Like the tobacco barons, the breweries and distilleries knew perfectly well all this and more was, in many cases, an inevitable consequence of the use of their products. All the Scottish dozen are demanding is that the liquor merchants share some of their stupendous profits with the loyal customers who continue to keep them in such a lucrative business. Such logic is as easily visible through the bottom of a bottle as through a dense cloud of blue Stuyvesant smoke.

The breweries and distilleries will, of course, argue that they have done more than their bit when it comes to warning people about the dangers of drink. At least once a month adverts appear on television advising citizens to be “responsible” users of alcohol. What is meant by this admonition isn’t too clear; but it does sound just a little like counselling someone to be “responsible” when going for a swim in a tank full of starving sharks. Anyway, being responsible takes all the daring and thrill out of agreeable pursuits like getting smashed and driving your car through a wall. Responsibility and shark-tank swimming also don’t go together.

Having once been an heroic puffer, I’ll say one thing for smokers: despite their ashtray breath and their lethal personal atmospheres, they don’t come anywhere near drinkers when it comes to ostentatious offensiveness. You won’t find tobacco smokers asleep in gutters or thinking it’s great fun to stand on a table and urinate over one’s friends. For reasons like that, smokers deserve some recompensation from Philip Morris and his colleagues.

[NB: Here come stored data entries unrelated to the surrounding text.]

Computed values

* Hf2Pd9Ga (P4/mmm): r²SCAN perceptual lightness L* 82, a* (CIELAB colour) -1, b* -1, colour coordinate C* (CIELAB) 1
* HfZr2Bi3 (Cmcm): r2SCAN+rVV10 perceptual lightness L* 76, a* (CIELAB colour) -1, b* 4, colour coordinate C* (CIELAB) 4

HfTiS4 (P-4m2) by r2SCAN meta-GGA => calculated direct gap Eg,dir 0.571 eV
Zn2SSe (P3m1), external pressure of 3 GPa by DFT (PBEsol) => calculated direct gap Eg,dir 1.552 eV
xenotime YPO4 (I41/amd) by HSE06@PBE => calculated direct gap Eg,dir 7.856 eV [experiment: optical gap 8.55 eV (powder, 7 K, exciton peak in VUV luminescence excitation spectrum)]
SrMg2CdH8 (P-3m1) by HSE03 => calculated direct gap Eg,dir 3.044 eV
TlBiI4 (Cmmm) by GW (G₀W₀@PBE) => calculated direct gap Eg,dir 1.710 eV
Ba2LaAg5S6 (C2/m), (001) plane strained biaxially by +1.2% by HSE06@PBE => calculated direct gap Eg,dir 2.633 eV
InAl2P3 (P3m1), on the lattice of InAl2As3 by HSE06 hybrid DFT => calculated direct gap Eg,dir 1.802 eV
Ca2HfSnO6 (I4/m) by HSE06@PBE => calculated direct gap Eg,dir 5.656 eV
RbHgF3 (Pm-3m) by HSE06@PBE => calculated direct gap Eg,dir 4.956 eV
indium oxide fluoride (Fddd), (010) plane strained biaxially by -0.75% by HSE06@PBE => calculated direct gap Eg,dir 2.935 eV
NaIF2 (R-3m) by GW (G₀W₀@PBE) => calculated direct gap Eg,dir 5.885 eV
Ga6Al2P7As (P3m1), +2.25% biaxial strain in the (0001) plane by HSE06@PBE => calculated direct gap Eg,dir 1.740 eV
MgZnW2O8 (P2) by HSE06@PBE => calculated direct gap Eg,dir 4.942 eV
MgPb2Se2Te (Imm2), (010) plane strained biaxially by +1.5% by DFT (PBEsol) => calculated direct gap Eg,dir 0.719 eV
Sc2Y3GaN6 (P4mm), keeping the Sc2In3GaN6 lattice by revPBE (remark: doubtful: the gap is so narrow that the bands may be crossed or inverted) => calculated direct gap Eg,dir 0.128 eV
Ba2CaB2O6 (C2/m) by r2SCAN meta-GGA => calculated direct gap Eg,dir 4.823 eV
Li4BaSe2I2 (P4/mmm) by HSE06@PBE => calculated direct gap Eg,dir 2.306 eV
ScInN2 (R-3m), external pressure of 6 GPa by GW (G₀W₀@PBE) => calculated direct gap Eg,dir 3.331 eV
SnSSe (P3m1), (0001) plane strained biaxially by -1.2% by PBE0@PBE => calculated direct gap Eg,dir 2.165 eV
aluminum(III) oxide (R-3c), keeping the Ga2O3 lattice by PBEsol+D3(BJ) => calculated direct gap Eg,dir 4.074 eV [experiment: unstrained Al2O3 (α, R-3c): band gap 8.8 eV (direct)]
B4P2AsSb (Cm) by DFT (PBEsol) => calculated direct gap Eg,dir 0.947 eV
α-GeTe (R3m), +1% biaxial strain in the (0001) plane by HSE03 => calculated direct gap Eg,dir 0.634 eV
In3GaAl2P6 (P3m1), +2.25% shear strain between [11-20] and [0001] by HSE06@PBE => calculated direct gap Eg,dir 1.606 eV
SrSnHf2O6 (P4/mmm) by HSE06@PBE => calculated direct gap Eg,dir 4.173 eV
Ga2Sb2S3Te3, ultrathin sheet, keeping the Sc2Sb2S3Te3 lattice by DFT (PBEsol) => calculated direct gap Eg,dir 0.156 eV
orthorhombic silicon(IV) sulfide (Ibam) by optB88-vdW => calculated direct gap Eg,dir 2.726 eV
WMoTe4 (P-6m2) by DFT-LDA => calculated direct gap Eg,dir 0.827 eV
Cs2PbGeI6 (P4/mmm) by DFT (PBEsol) => calculated direct gap Eg,dir 0.821 eV
ZnTe (F-43m) by GW (G₀W₀@PBEsol) => calculated direct gap Eg,dir 1.916 eV [experiment: band gap 2.26 eV (298 K)]
hexagonal trisodium antimonide (P6_3/mmc), under uniaxial strain of +3% in the [1-100] direction by GW (G₀W₀@PBEsol) => calculated direct gap Eg,dir 0.916 eV [experiment: unstrained Na3Sb (α, P63/mmc): band gap 1.1 eV]
K2CuSbBr6 (Fm-3m) by r2SCAN meta-GGA => calculated direct gap Eg,dir 1.644 eV
RbBr (F-43m) by GW (G₀W₀@PBE) => calculated direct gap Eg,dir 6.977 eV [experiment: RbBr (Fm-3m): band gap 7.2 eV]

First-principles data

* Al-for-Ga substitution with extra F near the interface of a-SiO$_{2}$ capping a-InGaZnO$_{4}$ (model 2), at a depth of 6.4 Å in amorphous InGaZnO$_{4}$ from interface 1: DFT-HSE06 (remark: one site in one model; its depth differs with its charge) net spin moment (charge state +1) 0.00 μB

{"compound": "orthorhombic Cu3 O4 Sr1", "space_group": "Cmmm, #65", "system": "-1.5% [010] uniaxial strain", "method": "MACE-MPA-0 (machine-learned potential)", "elastic strain energy [meV atom⁻¹]": 2.216, "uniaxial normal stress (compression negative) [GPa]": -3.421}
{"compound": "orthorhombic In1 S1", "space_group": "Pnnm, #58", "method": "r²SCAN", "compression modulus [GPa]": 29}
{"compound": "triclinic Mg1 Se3 Te2 Zn4", "space_group": "P1, #1", "method": "PET-OMat-S (machine-learned potential)", "mean atomic volume [Å³ per atom]": 26.6}
{"compound": "Ca3N2", "space_group": "C2/m", "method": "PET-MAD-S 1.6 (machine-learned potential)", "heat of formation [eV/atom]": -0.93, "observed": "Ca3N2 (Ia-3): formation enthalpy -103.2 kcal/mol"}
{"compound": "GaAlBP3", "space_group": "P3m1", "method": "LDA", "computed direct gap Eg,dir [eV]": 1.092}
{"compound": "Mg3Zn2Sn", "space_group": "P4/mmm", "method": "optB86b-vdW", "computed band gap [eV]": 0.00}
{"compound": "MgGeAsP", "space_group": "I212121", "method": "GGA-PBEsol", "mean atomic volume [Å³ per atom]": 23.2}
{"compound": "trigonal Al1 In1 N4 Sc2", "space_group": "P3m1, #156", "method": "PET-OMAD-S (machine-learned potential)", "isotropic shear modulus μ (Hill approximation) [GPa]": 46.43, "isotropic Young's modulus in the Voigt–Reuss–Hill (VRH) scheme [GPa]": 125.9, "single-crystal elastic constant C11 [GPa]": 226.3, "single-crystal elastic constant C12 [GPa]": 117.0, "single-crystal elastic constant C13 [GPa]": 121.2, "single-crystal elastic constant C33 [GPa]": 158.5}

{"formula": "Ga₂In", "sg": "I4/mmm", "xc": "AM05", "density of states within about 0.2 eV of the Fermi level [states/eV per atom]": 0.369, "mean Fermi velocity [10⁵ m/s]": 12.07}
{"formula": "Zn₄Pt₂Rh", "sg": "I4/mmm", "xc": "LDA", "remark": "doubtful", "density of states within about 0.2 eV of the Fermi level [states/eV per atom]": 0.325}
{"formula": "VHfSc₂O", "sg": "P4/mmm", "case": "on the lattice of Sc2HfNbO", "xc": "r²SCAN", "density of states within about 0.2 eV of the Fermi level [states/eV per atom]": 0.750, "spin polarisation near the Fermi level [%]": -4.64, "largest spin moment on one atom [μB]": 2.254}
{"formula": "V₃WC₄", "sg": "Pmm2", "xc": "HSE", "density of states within about 0.2 eV of the Fermi level [states/eV per atom]": 0.513}
{"formula": "V2GaC", "sg": "P63/mmc", "case": "+1.2% uniaxial strain along [11-20]", "xc": "GGA-PBEsol", "density of states within about 0.2 eV of the Fermi level [states/eV per atom]": 0.560, "energy relative to the unstrained cell [meV/atom]": 1.532, "uniaxial stress, positive in tension [GPa]": 3.584}
{"formula": "CsCl-type ruthenium aluminide", "xc": "GW (G₀W₀@PBEsol)", "density of states within about 0.2 eV of the Fermi level [states/eV per atom]": 0.769, "mean Fermi velocity [10⁵ m/s]": 5.799}
{"formula": "VWSi₂", "sg": "P4mm", "xc": "AM05", "density of states within about 0.2 eV of the Fermi level [states/eV per atom]": 0.490, "mean Fermi velocity [10⁵ m/s]": 3.524}
{"formula": "B2 iron monoaluminide", "xc": "LDA+SOC", "density of states within about 0.2 eV of the Fermi level [states/eV per atom]": 1.151, "largest spin moment on one atom [μB]": 0.708, "largest orbital moment on one atom, in size [μB]": 0.041, "experiment": "ordered moment = 0 μB (for Fe)"}
{"formula": "PdSr₂Ba₂", "sg": "P4/mmm", "xc": "rSCAN", "density of states within about 0.2 eV of the Fermi level [states/eV per atom]": 0.775}
{"formula": "Zn₂V₂C", "sg": "R3̄m", "xc": "HSE", "density of states within about 0.2 eV of the Fermi level [states/eV per atom]": 0.368, "shear modulus (Hill average) [GPa]": 36.11, "Young's modulus (Hill average) [GPa]": 98.88, "elastic constant C11 [GPa]": 233.1, "elastic constant C12 [GPa]": 150.1, "elastic constant C13 [GPa]": 46.32}
{"formula": "Y₄CNO₂", "sg": "I4/mmm", "xc": "OFR2", "density of states within about 0.2 eV of the Fermi level [states/eV per atom]": 0.184}
{"formula": "NbTi₃", "sg": "Cmcm", "xc": "GGA-PBEsol", "density of states within about 0.2 eV of the Fermi level [states/eV per atom]": 1.301}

There is a hidden danger in this threat of legal action against the drinks manufacturers. What’s going to be the next target on the legal firing range? Cigarette packets now carry health warnings. No such warnings appear on bottles of beer or wine — until Manto has her way, that is. But surely there are many other day-to-day products that require some sort of disclaiming notice from their manufacturers.

What about having all motor vehicles adorned with large warning notices stating: Irresponsible driving of this vehicle can lead to death or mutilation? Alongside this warning could be gory pictures of car crash victims, like SABC television and e.tv enjoy showing. The side panels of the cars and lorries would be required by law to carry at least two of these a vehicle.

In the case of South African minibus taxis, warning notices should be prominently displayed above the entrance doors. Riding in this taxi is likely to reduce your life expectancy by at least a third.

And what possibilities there are for cautionary notices when we enter the hideously perilous domestic environment. Enamelled into the side of the bathtub in large letters: Warning: Known to facilitate drowning when carelessly used. All electrical appliances should bear one of those little red electrical flashes and the words: This appliance can kill you. This latter warning would have been extremely helpful in avoiding tragedy in the case of the Australian household where a deeply juiced-up stevedore attacked and killed his wife with her own electric cheese grater.

A lot of today’s appliances do carry muted safety messages. If you look hard enough, you’ll find them. I have an American-made lawnmower, the instruction booklet of which seethes with warnings and disclaimers. But I don’t see or hear any such precautionary advice on products like South Africa’s news and information leader, SAfm: Listening to our broadcasts can bore you to death.

As a valued friend of mine observed on this subject: “This laundry list is without end. Within 10 years, those of us who remain standing after the political mismanagement will have been proscribed into oblivion.”